AUSTRALIA is becoming an increasingly unhealthy society, with almost two in three Australian adults now overweight or obese, and almost one in five experiencing some form of mental illness every year, according to the Planning Institute of Australia (PIA).
However, the nation's peak town planning body said it has a new angle on how to reverse this trend, adding that there is a growing body of evidence that indicates the built environment – such as streets, neighbourhoods, towns and cities – has a significant influence on wellbeing.
The Institute said that when designed to facilitate physical and social activity, improve access to healthy food, and foster integration and a sense of belonging, the environments in which we live, work and play give rise to happier and healthier people.

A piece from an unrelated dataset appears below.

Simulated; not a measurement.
{"formula": "Sr3Th3PuN8", "space_group": "R-3m", "property": "relaxed structure and formation energy", "method": {"name": "r²SCAN", "program": "dft", "known_error": "On compounds of Pa to Cm in our tests, with or without rVV10, it missed over 50 measured formation enthalpies by 0.07 to 0.08 eV per atom and 147 volumes by 2.2% on average."}, "notes": ["A learned potential took the relaxation's first steps, and DFT finished it. No distortion of lower symmetry was looked for, except any that an order of spins or orbitals brings, so the crystal may be unstable against one.", "The values with spin–orbit coupling rest on a further run, with no atom moved and the spins started along c. All the others leave it out. With Pa to Cm we haven't tested the coupling's effect on the formation energy against measurement, and it can differ much between functionals and between programs.", "The hull is built from a list of measured and predicted phases of these elements, in the same method. Most of those were relaxed by a learned potential and then loosely by DFT, which in a few left the potential's cell as it was.", "In our tests the cohesive energies of Th to Cm missed by up to 1 eV per atom.", "The density takes Pu's mass number as 244.", "A label such as N1 counts that element's sites, in the structure's order.", "The formation energy is relative to fcc Sr (ferromagnetic in r²SCAN, unlike the real metal; the moments lower that metal by about 8 meV per Sr atom), fcc Th, distorted δ-Pu (not its usual form, antiferromagnetic in r²SCAN, unlike the real metal) and N₂ molecules.", "Our list of phases has no other structure of this formula, so none was compared.", "A partly filled 5f shell has several states in r²SCAN, and a calculation can end in one that is up to 0.1 eV per atom above the lowest, with another gap and another ranking of the magnetic orders.", "The moments on plutonium are the spins alone, without the orbital moment, which opposes the spin and is usually as large or larger. The real moments on plutonium, and their order, may be quite different, or they may vanish.", "Thorium and plutonium have no stable isotopes, so this crystal is radioactive.", "r²SCAN can choose the wrong magnetic order, or give one to a crystal that really has none."], "structure": {"cell": {"a": 7.303, "c": 18.101}, "sites": [["Sr", "9d", 0.5, 0, 0.5], ["Th", "9e", 0.5, 0, 0], ["Pu", "3a", 0, 0, 0], ["N", "6c", 0, 0, 0.2623], ["N", "18h", 0.1498, 0.8502, 0.0618]], "relaxed_in": "r²SCAN", "before_relaxation": {"source": "a calculated one from the Alexandria database", "space_group": "R-3m", "cell": {"a": 7.321, "c": 18.158}, "sites": [["Sr", "9d", 0.5, 0, 0.5], ["Th", "9e", 0.5, 0, 0], ["Pu", "3a", 0, 0, 0], ["N", "6c", 0, 0, 0.2626], ["N", "18h", 0.1498, 0.8502, 0.0613]]}}, "values": {"formation_energy_eV_per_atom": -1.39, "energy_above_hull_meV_per_atom": 73, "cohesive_energy_eV_per_atom": 5.71, "band_gap_eV": 0.73, "gap_is_direct": false, "least_direct_gap_eV": 0.86, "density_g_per_cm3": 7.84, "volume_Å3_per_atom": 18.58, "magnetic_order": "antiferromagnetic", "kind_of_order_is_decided_in_this_method": true, "net_moment_μB_per_formula_unit": 0.0, "formation_energy_with_spin_orbit_eV_per_atom": -1.422, "band_gap_with_spin_orbit_eV": 0.64, "dimensions_of_bonding": 3, "is_polar": false, "nearest_neighbours_Å": {"Pu–N": 2.2, "Th–N": 2.47, "Sr–N": 2.73}, "neighbours": {"Sr": "6 N (2 at 2.73 and 4 at 2.76 Å) [SrN₆ octahedron, angles 73 to 107°]", "Th": "6 N (2 at 2.47 and 4 at 2.49 Å), 4 Th at 3.65 Å and 2 Pu at 3.65 Å [ThN₆ octahedron, angles 72 to 108°]", "Pu": "6 N at 2.20 Å and 6 Th at 3.65 Å [PuN₆ octahedron, angles 84 to 96°]", "N1": "3 Th at 2.47 Å and 3 Sr at 2.73 Å", "N2": "1 Pu at 2.20 Å, 2 Th at 2.49 Å and 2 Sr at 2.76 Å"}, "shortest_distances_of_other_pairs_Å": {"Sr–Sr": 3.65, "Sr–Th": 3.68, "Sr–Pu": 3.68}, "lowest_mixture_of_other_formulas": [{"formula": "SrThN2", "space_group": "R-3m", "share_of_atoms": 0.4, "formation_energy_eV_per_atom": -1.535, "structure_is_by_analogy": true}, {"formula": "SrPuN2", "space_group": "R-3m", "share_of_atoms": 0.267, "formation_energy_eV_per_atom": -1.328, "structure_is_by_analogy": true}, {"formula": "Th3N4", "space_group": "R-3m", "share_of_atoms": 0.233, "formation_energy_eV_per_atom": -1.84, "structure_is_from": "the Materials Project"}, {"formula": "SrN2", "space_group": "I4/mmm", "share_of_atoms": 0.1, "formation_energy_eV_per_atom": -0.654, "structure_is_from": "the Materials Project"}], "energy_above_that_mixture_meV_per_atom": 73}, "notes_on_the_results": {"notes": ["Through its 6 N, Sr shares edges with 4 Sr, 4 Th and 2 Pu, and corners with 6 Th. Through its 6 N, Th shares edges with 4 Sr, 4 Th and 2 Pu, and corners with 6 Sr. Through its 6 N, Pu shares edges with 6 Sr and 6 Th.", "In its magnetic order, a distortion strains the crystal by up to 0.6% and shifts atoms by up to 0.06 Å, which is averaged out in the structure that is given. Before that averaging, Pu has 6 N (4 at 2.17 and 2 at 2.27 Å).", "Its gap is called direct or indirect in the zone of the magnetic cell, which is twice as large as the crystal's primitive cell and folds its bands. r²SCAN puts the filled 5f levels of plutonium too high and the empty ones too low, so the real gap may be much wider than r²SCAN's.", "Spin–orbit coupling changes the gap by at most a third, and on average narrows the direct gaps by under a third of the least one, so the bands are taken not to be inverted by it."]}, "run_times": {"relaxation_and_ground_state": ["The learned potential PET-OMat, first guess at the structure, which DFT may not use (15 atoms): 7 s on 4 vCPUs (Intel Xeon).", "r²SCAN single point, 7 runs (15 atoms): from 19 s (5×5×5 k-mesh, light settings) to 66 s (128 k-points, spin-polarised, light settings) on 4 vCPUs (Intel Xeon), summing to 6.2 min.", "r²SCAN single point, 13 runs (spin-polarised): from 16 s to 2.5 min (both of those: 30 atoms, 64 k-points, light settings) on 16 vCPUs, summing to 13 min.", "r²SCAN relaxation, 4 runs (spin-polarised): from 1.8 min (15 atoms, 4×4×4 k-mesh, 15 steps) to 5.2 min (30 atoms, 32 k-points, 9 steps) on 16 vCPUs, summing to 12 min.", "r²SCAN single point with band energies, 3 runs (30 atoms, spin-polarised): from 48 s (24 k-points, bands at 13 k-points) to 2.8 min (100 k-points, bands at 92 k-points) on 16 vCPUs (Intel Xeon), summing to 4.6 min.", "r²SCAN+SOC single point with band energies, 2 runs (30 atoms, 24 k-points): 9.5 min (bands at 13 k-points) and 33 min (with a search for the band edges over many further k-points) on 16 vCPUs.", "Together these used 20 vCPU-hours."]}}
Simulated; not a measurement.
{"series": "Paramagnetic pairs with Cl on a site of C in 4H-SiC, at the charge +2", "what_changes": "its partner (a small v is a vacancy)", "about": "These values are gathered from the members' own records, and the series may have further members that aren't given here. A pair of members is compared in the methods that have both. The methods disagree on it if two put it in opposite orders, each by more than any stated margin, and it's otherwise too close to tell if one is within that margin. Signs are counted likewise. A percentage is null where the mean size is within the margin. Agreement between methods doesn't show that they're right.", "quantities": [{"quantity": "the principal hyperfine coupling of ¹³C, for the shell and along the axis where it's largest in HSE06, in MHz", "methods_and_checks": ["These are calculated by DFT in VASP, in HSE06, a dielectric-dependent PBE0, r²SCAN and PBEsol, all at HSE06's static structure, with no spin–orbit coupling. For the same spin density a coupling goes as 1/S. Against measured couplings, HSE06's median error in size was 7% for nuclei other than transition-metal guests' own, which passed our check, and 39% for those, which missed it: d³ and d⁵ ions were too small, and the d⁷ and d⁸ ions of Co, Ni and Cu too large."], "members": [{"member": "v_C, S = 1/2", "note": "on the quasi-cubic site of C and the quasi-cubic site of C", "HSE06": 53.2, "DD-PBE0": 51.7, "r²SCAN": 56.9, "PBEsol": 48.5}, {"member": "v_Si, S = 3/2", "note": "on the hexagonal site of Si and the quasi-cubic site of C; another state is close", "HSE06": 75.6, "DD-PBE0": 72.2, "r²SCAN": 93.8, "PBEsol": 63.5}], "agreement": {"margin": 1.0, "all methods": {"on_each_member's_sign": {"agree": 2, "disagree": 0}, "on_each_pair's_order": {"agree": 1, "disagree": 0}}, "DD-PBE0 against HSE06": {"on_each_member's_sign": {"agree": 2, "disagree": 0}, "on_each_pair's_order": {"agree": 1, "disagree": 0}, "mean_difference": -2.45, "mean_absolute_difference_as_percent_of_the_mean_size": 3.8, "mean_absolute_difference_in_changes_between_members_as_percent_of_their_mean_size": 8.5}, "r²SCAN against HSE06": {"on_each_member's_sign": {"agree": 2, "disagree": 0}, "on_each_pair's_order": {"agree": 1, "disagree": 0}, "mean_difference": 10.9, "mean_absolute_difference_as_percent_of_the_mean_size": 17.0, "mean_absolute_difference_in_changes_between_members_as_percent_of_their_mean_size": 64.7}, "PBEsol against HSE06": {"on_each_member's_sign": {"agree": 2, "disagree": 0}, "on_each_pair's_order": {"agree": 1, "disagree": 0}, "mean_difference": -8.4, "mean_absolute_difference_as_percent_of_the_mean_size": 13.0, "mean_absolute_difference_in_changes_between_members_as_percent_of_their_mean_size": 33.0}}}, {"quantity": "the principal hyperfine coupling of ²⁹Si, for the shell and along the axis where it's largest in HSE06, in MHz", "methods_and_checks": ["These are calculated by DFT in VASP, in HSE06, a dielectric-dependent PBE0, r²SCAN and PBEsol, all at HSE06's static structure, with no spin–orbit coupling. For the same spin density a coupling goes as 1/S. Against measured couplings, HSE06's median error in size was 7% for nuclei other than transition-metal guests' own, which passed our check, and 39% for those, which missed it: d³ and d⁵ ions were too small, and the d⁷ and d⁸ ions of Co, Ni and Cu too large."], "members": [{"member": "v_C, S = 1/2", "note": "on the quasi-cubic site of C and the quasi-cubic site of C", "HSE06": -312.0, "DD-PBE0": -298.0, "r²SCAN": -325.0, "PBEsol": -271.0}, {"member": "v_Si, S = 3/2", "note": "on the hexagonal site of Si and the quasi-cubic site of C; another state is close", "HSE06": 12.3, "DD-PBE0": 11.3, "r²SCAN": 12.4, "PBEsol": 9.11}], "agreement": {"margin": 1.0, "all methods": {"on_each_member's_sign": {"agree": 2, "disagree": 0}, "on_each_pair's_order": {"agree": 1, "disagree": 0}}, "DD-PBE0 against HSE06": {"on_each_member's_sign": {"agree": 2, "disagree": 0}, "on_each_pair's_order": {"agree": 1, "disagree": 0}, "mean_difference": 6.5, "mean_absolute_difference_as_percent_of_the_mean_size": 4.6, "mean_absolute_difference_in_changes_between_members_as_percent_of_their_mean_size": 4.6}, "r²SCAN against HSE06": {"on_each_member's_sign": {"agree": 2, "disagree": 0}, "on_each_pair's_order": {"agree": 1, "disagree": 0}, "mean_difference": -6.45, "mean_absolute_difference_as_percent_of_the_mean_size": 4.0, "mean_absolute_difference_in_changes_between_members_as_percent_of_their_mean_size": 4.0}, "PBEsol against HSE06": {"on_each_member's_sign": {"agree": 2, "disagree": 0}, "on_each_pair's_order": {"agree": 1, "disagree": 0}, "mean_difference": 18.9, "mean_absolute_difference_as_percent_of_the_mean_size": 13.6, "mean_absolute_difference_in_changes_between_members_as_percent_of_their_mean_size": 13.6}}}]}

This is the premise behind the recently-released Healthy Communities position statement, described by PIA CEO Kirsty Kelly as a call to action for planners and urban designers around Australia to creatively and collectively address the sedentary lifestyle of our communities.
The position statement encourages the integration of a set of principles whenever planners and designers plan new settlements and suburbs or redesign and renew existing ones.
"This means encouraging and supporting the development of environments that promote physical activity, healthy eating and social and mental wellbeing. It means considering health perspectives throughout the planning process, and incorporating community health and wellbeing as integral objectives and outcomes in planning legislation and policy frameworks," the Institute said.
"A key to success will be educating relevant disciplines on how and why they should help shape healthy communities. Whether it is through interdisciplinary planning and design processes; through professional development; or through the creation of planning documentation that teach planners, political decision-makers and the community on the correlation between healthy spaces and places and healthy people.
"The responsibility does not lie solely with planners, of course. Success will emerge only through effective collaboration with myriad other professions and sectors, including service agencies, health professionals, engineers, architects, economists and government.
Ms Kelly said the position statement serves as a blueprint and a call to action for all these professionals to address – collectively and cooperatively – Australia's damaging and growing health problem through their work.